Obama Takes Pennsylvania, But Other Battlegrounds Still Close

Updated: November 6, 2012 | 9:34 p.m.
November 6, 2012 | 9:25 p.m.

A supporter of President Barack Obama reacts to positive predictions for her candidate as crowds watch election results in Times Square, Tuesday, Nov. 6, 2012, in New York.  (AP Photo/ John Minchillo)

Two hours from the election’s earliest possible call time, the unsurprisingly narrow margins in the battleground states that have already finished voting rendered it likely that the actual result would come later.

Virginia, Florida, Ohio, and New Hampshire all closed more than an hour ago and remain unknown. Network projections have President Obama scoring Wisconsin, Pennsylvania and Michigan, three states where Republicans had once nursed upset aspirations. The 9 p.m. closings included swing-state Colorado, where the counting continues.
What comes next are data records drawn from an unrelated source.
orthorhombic Fe$_{3}$Os [Imm2]
functional: ML-r²SCAN
ε″ (interband, 1 eV): 46.0

tetragonal IrTi$_{2}$V$_{2}$ [I4/mmm]
functional: ML-r²SCAN
ε″ (interband, 1 eV): 46.8

CaCrGaNi4Sb6 [P-31m]
functional: ML-r²SCAN
ε″ (interband, 1 eV): 33.6

tetragonal GaLa$_{2}$Ni$_{4}$Zn$_{3}$ [P$\bar{4}$m2]
functional: ML-r²SCAN
ε″ (interband, 1 eV): 37.5

tetragonal Ga$_{5}$RhTi [P4/mmm]
functional: ML-r²SCAN
ε″ (interband, 1 eV): 23.1

Cu6ZnAl [I4/mmm]
functional: ML-r²SCAN
ε″ (interband, 1 eV): 10.4

tetragonal Al$_{2}$Pd$_{5}$U [I4/mmm]
functional: ML-r²SCAN
ε″ (interband, 1 eV): 29.1

La3Ga [Pmmn]
functional: ML-r²SCAN
ε″ (interband, 1 eV): 46.8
Within ML-DFT (r2SCAN), the (30-34) surface of Zr3F (P6322) is found to have a surface energy σ of 1.60 J/m2.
{"compound": "K2SrNpS4", "space_group": "P2/m", "method": "ML-r2SCAN+rVV10", "electron effective mass [m0]": 7}
{"compound": "Mo2C on ZnTe(001)", "method": "ML-DFT-r2SCAN", "interfacial energy [J m-2]": 1.8}
{"compound": "BeSiAs2", "space_group": "Pna21, no. 33", "system": "v_As", "method": "ML-r2SCAN with HSE06 band edges", "remark": "further charges may be stable", "(0/1−) thermodynamic transition level above the valence band edge [eV]": 1.0}
{"compound": "amorphous Ag54Si46", "method": "ML-DFT-r2SCAN", "remark": "a learned potential made the glass", "zero-frequency dielectric constant": 19}
{"compound": "C18H8B2N4S4", "space_group": "P-1", "system": "(110) surface", "method": "ML-r2SCAN+rVV10", "ionization potential [eV]": 5.5}
{"compound": "PtIrTi2", "space_group": "P4/mmm, no. 123", "method": "ML-DFT-r2SCAN", "plasma frequency ωp [eV]": 5.1}
{"compound": "a-Zr16.9La10.6W5.6O66.8", "method": "ML-r2SCAN+rVV10", "remark": "a learned potential made the glass", "E-modulus [GPa]": 95}
{"compound": "iodine in silver at 700 K", "method": "ML-DFT-r2SCAN", "grain boundary segregation free energy [eV]": -0.6}
{"compound": "Rh5Mo (1 5 1) surface", "space_group": "Cmmm, no. 65", "method": "ML-DFT-r2SCAN", "E_surf [J m-2]": 2.6}
{"compound": "PdRhSi", "space_group": "Pnma, no. 62", "system": "pair of Rh_Pd and Pd_Rh antisite defects, charge: 0", "method": "ML-DFT-r2SCAN", "close anti-site pair energy [eV]": 0.5}
{"compound": "HfPbTl2F8", "space_group": "I-4, no. 82", "method": "ML-PBE0", "ion-clamped dielectric constant": 2.9}
{"compound": "Ca5V3O12(O2)", "space_group": "P63/m", "system": "at 300 K", "method": "ML-DFT-r2SCAN", "κ_lat without phonon-isotope scattering [W/(m K)]": 1.4}
{"compound": "GaSnF7", "space_group": "Cm, no. 8", "method": "ML-DFT-HSE06", "predicted band-gap energy [eV]": 5.7}
{"compound": "GaCuF5", "space_group": "P-1, no. 2", "method": "ML-DFT-r2SCAN", "effective hole mass [m0]": 17}
{"compound": "Mn2LaBaS5", "space_group": "P4/mmm, no. 123", "method": "ML-DFT-r2SCAN", "bulk modulus B [GPa]": 61}
{"compound": "In0.5Al0.25Ga0.25As/HgxZn1−xSe (x = 0.5), (001) orientation, at the in-plane lattice constant of InP", "method": "ML-HSE06 + SOC", "remark": "this method failed a lab check", "conduction band discontinuity ΔEc (positive if higher in the second layer) [eV]": -0.5}
{"compound": "BiSc2BaBTe3S4", "space_group": "P-1, no. 2", "method": "ML-r2SCAN+rVV10", "bulk modulus B [GPa]": 32}
{"compound": "a-Si15Sn12.7Ge5.7O66.7", "method": "ML-r2SCAN+rVV10", "remark": "a learned potential made the glass", "formation energy [eV atom⁻¹]": -2.2}
{"compound": "Y8Ge5", "space_group": "Amm2, no. 38", "method": "ML-DFT-r2SCAN", "ΔHf [eV atom⁻¹]": -0.9}
{"compound": "MnTeNb2O7", "space_group": "P21/c, no. 14", "method": "ML-r2SCAN+U", "predicted band-gap energy [eV]": 1.9}
{"compound": "K4Si2GeRh2Se11", "space_group": "P1", "method": "ML-r2SCAN+rVV10", "ΔHf [eV atom⁻¹]": -0.8}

According to the networks, Mitt Romney has taken North Dakota, South Dakota, Wyoming, Mississippi, Kansas, Louisiana, Texas, Georgia, Tennessee, Alabama, Arkansas, Kentucky, Indiana, West Virginia, South Carolina, Oklahoma, and at least three of Nebraska's five electoral votes. Obama also took New York, New Jersey, Vermont, Maine, Massachusetts, Connecticut, Delaware, Rhode Island, Maryland, Illinois, and Washington, D.C.

The 10 p.m. poll closings contain five states likely to go Romney, one likely Obama state, and two that are up in the air: Iowa and Nevada

With 76 percent of the vote counted, Floridians had placed Romney and Obama into a 50/50 tie, an expectedly close split in a state with a history of electoral turmoil.